### What the task asks
The entries below contain a stretch that opens with the line containing "(110) Cr1 V3" and closes with the line containing "(010) Mn1 Pd1"; set down that stretch exactly, both ends included, and nothing else.

### Provided records
______
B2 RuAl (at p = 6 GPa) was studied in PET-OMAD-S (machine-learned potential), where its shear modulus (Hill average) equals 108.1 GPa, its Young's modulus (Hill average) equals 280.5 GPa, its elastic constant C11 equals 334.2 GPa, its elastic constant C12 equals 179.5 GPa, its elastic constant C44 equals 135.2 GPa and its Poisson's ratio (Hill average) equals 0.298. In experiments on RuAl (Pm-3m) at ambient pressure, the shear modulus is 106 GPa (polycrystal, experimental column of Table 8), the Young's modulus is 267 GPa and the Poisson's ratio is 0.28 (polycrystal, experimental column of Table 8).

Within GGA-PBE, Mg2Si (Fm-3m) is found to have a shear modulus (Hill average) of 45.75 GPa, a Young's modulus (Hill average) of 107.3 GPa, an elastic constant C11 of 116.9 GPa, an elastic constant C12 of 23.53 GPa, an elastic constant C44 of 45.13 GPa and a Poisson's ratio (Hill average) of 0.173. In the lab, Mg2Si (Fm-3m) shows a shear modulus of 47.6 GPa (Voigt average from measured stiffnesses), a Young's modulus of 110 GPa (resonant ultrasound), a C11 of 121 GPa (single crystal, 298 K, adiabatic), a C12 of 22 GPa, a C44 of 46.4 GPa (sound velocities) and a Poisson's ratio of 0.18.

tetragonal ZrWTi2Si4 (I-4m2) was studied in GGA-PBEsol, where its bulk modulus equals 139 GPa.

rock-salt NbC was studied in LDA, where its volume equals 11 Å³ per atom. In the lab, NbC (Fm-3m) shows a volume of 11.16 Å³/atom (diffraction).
______
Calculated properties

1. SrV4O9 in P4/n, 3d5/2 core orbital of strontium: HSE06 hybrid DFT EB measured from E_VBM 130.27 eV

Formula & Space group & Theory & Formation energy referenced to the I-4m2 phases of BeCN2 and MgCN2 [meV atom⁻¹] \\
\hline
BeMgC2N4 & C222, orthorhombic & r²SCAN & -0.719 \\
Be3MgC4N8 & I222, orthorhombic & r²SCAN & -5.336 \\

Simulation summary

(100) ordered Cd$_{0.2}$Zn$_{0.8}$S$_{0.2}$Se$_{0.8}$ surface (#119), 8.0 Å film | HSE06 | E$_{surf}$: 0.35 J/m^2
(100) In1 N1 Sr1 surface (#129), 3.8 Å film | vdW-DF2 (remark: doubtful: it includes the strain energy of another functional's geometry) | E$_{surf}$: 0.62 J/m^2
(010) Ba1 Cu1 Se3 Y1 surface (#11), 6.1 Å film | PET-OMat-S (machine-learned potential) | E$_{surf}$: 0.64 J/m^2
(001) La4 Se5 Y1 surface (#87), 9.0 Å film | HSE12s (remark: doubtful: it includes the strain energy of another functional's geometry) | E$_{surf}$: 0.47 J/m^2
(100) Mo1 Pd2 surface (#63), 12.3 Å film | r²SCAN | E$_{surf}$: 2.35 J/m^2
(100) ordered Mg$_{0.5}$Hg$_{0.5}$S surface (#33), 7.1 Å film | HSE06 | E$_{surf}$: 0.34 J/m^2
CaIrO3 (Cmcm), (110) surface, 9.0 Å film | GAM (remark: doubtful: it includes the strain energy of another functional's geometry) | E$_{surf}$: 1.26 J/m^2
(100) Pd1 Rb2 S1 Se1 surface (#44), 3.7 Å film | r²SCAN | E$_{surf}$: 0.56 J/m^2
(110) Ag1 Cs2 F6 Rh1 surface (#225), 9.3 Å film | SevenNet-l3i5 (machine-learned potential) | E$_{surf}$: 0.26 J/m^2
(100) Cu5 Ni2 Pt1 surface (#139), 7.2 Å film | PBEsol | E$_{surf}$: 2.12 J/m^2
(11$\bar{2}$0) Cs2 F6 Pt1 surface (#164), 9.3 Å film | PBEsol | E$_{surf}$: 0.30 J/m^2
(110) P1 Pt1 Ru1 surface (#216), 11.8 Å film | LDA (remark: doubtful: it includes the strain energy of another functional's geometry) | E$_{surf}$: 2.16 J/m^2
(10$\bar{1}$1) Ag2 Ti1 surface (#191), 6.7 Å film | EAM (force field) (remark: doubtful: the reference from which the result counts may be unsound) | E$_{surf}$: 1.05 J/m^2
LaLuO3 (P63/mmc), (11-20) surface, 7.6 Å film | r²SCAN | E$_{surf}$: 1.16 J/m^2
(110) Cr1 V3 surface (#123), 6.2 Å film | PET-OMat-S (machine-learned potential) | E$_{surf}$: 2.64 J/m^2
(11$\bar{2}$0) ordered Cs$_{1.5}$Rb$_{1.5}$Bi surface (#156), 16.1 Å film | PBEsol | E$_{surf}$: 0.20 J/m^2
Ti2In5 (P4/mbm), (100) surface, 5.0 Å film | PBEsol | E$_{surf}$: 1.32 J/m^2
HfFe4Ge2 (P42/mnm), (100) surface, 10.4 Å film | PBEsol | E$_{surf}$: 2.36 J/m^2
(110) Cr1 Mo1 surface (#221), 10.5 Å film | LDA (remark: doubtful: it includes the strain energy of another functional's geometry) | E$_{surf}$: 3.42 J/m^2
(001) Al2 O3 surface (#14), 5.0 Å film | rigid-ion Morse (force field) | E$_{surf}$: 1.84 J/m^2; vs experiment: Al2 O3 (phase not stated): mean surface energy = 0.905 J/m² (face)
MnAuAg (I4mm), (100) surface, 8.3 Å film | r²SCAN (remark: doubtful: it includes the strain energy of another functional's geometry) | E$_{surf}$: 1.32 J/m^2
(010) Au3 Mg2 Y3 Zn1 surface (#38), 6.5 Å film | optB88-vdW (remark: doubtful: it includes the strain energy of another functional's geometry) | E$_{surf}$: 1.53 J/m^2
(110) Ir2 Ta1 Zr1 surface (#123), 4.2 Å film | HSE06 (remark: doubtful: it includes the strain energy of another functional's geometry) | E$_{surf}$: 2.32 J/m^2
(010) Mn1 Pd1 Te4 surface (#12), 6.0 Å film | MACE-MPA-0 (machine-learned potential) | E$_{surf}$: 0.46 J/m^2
______
### Solved exercise
(110) Cr1 V3 surface (#123), 6.2 Å film | PET-OMat-S (machine-learned potential) | E$_{surf}$: 2.64 J/m^2
(11$\bar{2}$0) ordered Cs$_{1.5}$Rb$_{1.5}$Bi surface (#156), 16.1 Å film | PBEsol | E$_{surf}$: 0.20 J/m^2
Ti2In5 (P4/mbm), (100) surface, 5.0 Å film | PBEsol | E$_{surf}$: 1.32 J/m^2
HfFe4Ge2 (P42/mnm), (100) surface, 10.4 Å film | PBEsol | E$_{surf}$: 2.36 J/m^2
(110) Cr1 Mo1 surface (#221), 10.5 Å film | LDA (remark: doubtful: it includes the strain energy of another functional's geometry) | E$_{surf}$: 3.42 J/m^2
(001) Al2 O3 surface (#14), 5.0 Å film | rigid-ion Morse (force field) | E$_{surf}$: 1.84 J/m^2; vs experiment: Al2 O3 (phase not stated): mean surface energy = 0.905 J/m² (face)
MnAuAg (I4mm), (100) surface, 8.3 Å film | r²SCAN (remark: doubtful: it includes the strain energy of another functional's geometry) | E$_{surf}$: 1.32 J/m^2
(010) Au3 Mg2 Y3 Zn1 surface (#38), 6.5 Å film | optB88-vdW (remark: doubtful: it includes the strain energy of another functional's geometry) | E$_{surf}$: 1.53 J/m^2
(110) Ir2 Ta1 Zr1 surface (#123), 4.2 Å film | HSE06 (remark: doubtful: it includes the strain energy of another functional's geometry) | E$_{surf}$: 2.32 J/m^2
(010) Mn1 Pd1 Te4 surface (#12), 6.0 Å film | MACE-MPA-0 (machine-learned potential) | E$_{surf}$: 0.46 J/m^2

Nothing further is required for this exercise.